Is poor account management a drag on your productivity?
The UK has long suffered from weak productivity. We produce less per working hour than many of our friends in the G7, a fact that’s remained stubbornly true with little sign of improvement since the 2008 global financial crisis. One theory as to why is that the UK economy has a long tail of small companies, which have lower than average productivity.
Is there a parallel among professional services firms?
Most professional services firms follow the partnership model—each area has its own specialism, headed by a partner who owns that particular operating unit. Each unit is effectively a small business, moulded and grown by a partner acting in a CEO role. It’s a model that’s been wildly successful in the past, in part because it encourages competition between partners who take pride in reporting bigger and bigger revenue figures. The more they sell, the more important they are in the firm—and we all know quite a few partners who enjoy feeling important.
But with the surge of multidisciplinary work—which is quickly cannibalising traditional work—this model has come under strain. Partners now need to work with each other to meet their clients’ more complex needs. Perhaps more challenging is that partners need to be confident talking to clients about all the capabilities their firm offers, not just what their unit does. Crucially, they need to be comfortable knitting their firm’s breadth of services into something that feels like a seamless solution. In short, they need to transition from selling point solutions to being true account managers.

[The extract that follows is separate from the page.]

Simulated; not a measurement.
{"formula": "FeOF", "space_group": "Pnma", "property": "refractive index and optical absorption", "method": {"name": "r²SCAN+U by independent particles, moved to HSE06's gap, without excitons, local fields, phonons or spin–orbit coupling", "program": "dft", "known_error": "We have no test on magnets, and in our tests on 54 other crystals with direct gaps over 1.2 eV, it missed the refractive index measured below the gap by 3% on average."}, "notes": ["In a magnet one shift for all transitions is crude, and those within an ion's own shell, which colour many such crystals, are missing.", "The onsets share the error of HSE06's gap. In our tests on 44 magnetic insulators of 3d metals, HSE06 missed the measured gap, mostly an edge of absorption, by 0.7 eV on average, and was usually too wide.", "The remaining notes are on the crystal's structure and ground state.", "In our tests on oxides, the gap in r²SCAN with a U missed measured ones by 0.5 eV on average, and was about as often too wide as too narrow.", "r²SCAN+U can choose the wrong magnetic order, or give one to a crystal that really has none."], "caution": "The crystal's structure or ground state is in some doubt; see the notes after the results.", "structure": {"cell": {"a": 9.577, "b": 3.037, "c": 4.962}, "sites": [["Fe", "4c", 0.1572, 0.25, 0.0218], ["O", "4c", 0.2714, 0.25, 0.3282], ["F", "4c", 0.4683, 0.25, 0.6928]], "relaxed_in": "r²SCAN+U (U = 2.5 eV on Fe)", "starting_structure": "a calculated one from the Materials Project"}, "values": {"refractive_index_at_long_wavelengths": 1.9, "electronic_permittivity": 3.63, "refractive_index_at_589_nm": 1.98, "refractive_index_at_589_nm_by_polarisation": {"along a": 1.85, "along b": 2.04, "along c": 2.03}, "birefringence_at_long_wavelengths": 0.162, "birefringence_at_589_nm": 0.188, "abbe_number": 17, "onset_of_direct_absorption_at_1_per_μm_eV": 4.1, "onset_above_band_gap_eV": 0.13, "onset_of_direct_absorption_at_10_per_μm_eV": 4.16, "direct_absorption_at_589_nm_per_μm": 0, "efficiency_of_an_ideal_solar_cell_0.5_μm_thick_by_direct_absorption_percent": 0.0}, "ground_state": {"method": "r²SCAN+U", "program": "dft", "energy_above_hull_meV_per_atom": 19, "magnetic_order": "antiferromagnetic"}, "notes_on_the_results": {"notes": ["Every transition is moved up by 1.08 eV, which makes the least direct gap 4.01 eV, as in HSE06. The band gap in HSE06 is 3.97 eV, and without phonons nothing is absorbed between the two.", "The transition across r²SCAN+U's least direct gap, at Γ, is forbidden or nearly so: its Kane energy 2|p|²/m is under 0.01 eV. No transition at that point up to 3.0 eV higher has a mean Kane energy of 1 eV.", "The polarisations' onsets lie close together: their spread, from where one reaches 1 per μm to where all do, is 0.04 eV.", "Up to 11 eV, the mean ε₂, smoothed by 0.1 eV, has 5 peaks, of which the lowest in energy and the most prominent are 4.8 at 4.8 eV, 4.0 at 5.8 eV, 5.3 at 7.7 eV and 1.5 at 9.4 eV.", "The remaining notes are on the crystal's structure and ground state.", "Another structure of this formula, one from the Materials Project in space group P4_2/m, lies 17 meV per atom below the crystal."]}, "run_times": {"this_property": ["HSE06 single point with band energies (12 atoms, 64 k-points, bands at 2 k-points, spin-polarised): 41 s on 16 vCPUs (AMD EPYC).", "r²SCAN+U single point with independent-particle optics (12 atoms, 270 k-points, 135-point k-mesh for the optics, 112 bands, k·p interpolation between the k-points, spin-polarised): 82 s on 4 vCPUs (AMD EPYC).", "r²SCAN+U single point with independent-particle optics (12 atoms, 270 k-points, 1 k-point for the optics, 39 empty bands, spin-polarised): 72 s on 4 vCPUs (AMD EPYC).", "Together these used 21 vCPU-minutes."]}}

What has this got to do with productivity? Well, stick with the old way of doing things—Bob in supply chain sells Bob’s supply chain work—and your firm could become like the UK economy: fragmented and nowhere near as productive as it could be. Up your account management game and your firm could be selling not just more work, but bigger pieces of work that speak to clients’ most challenging issues. If all partners act as true account managers then the whole is greater than the sum of its parts: it moves the firm up the value chain.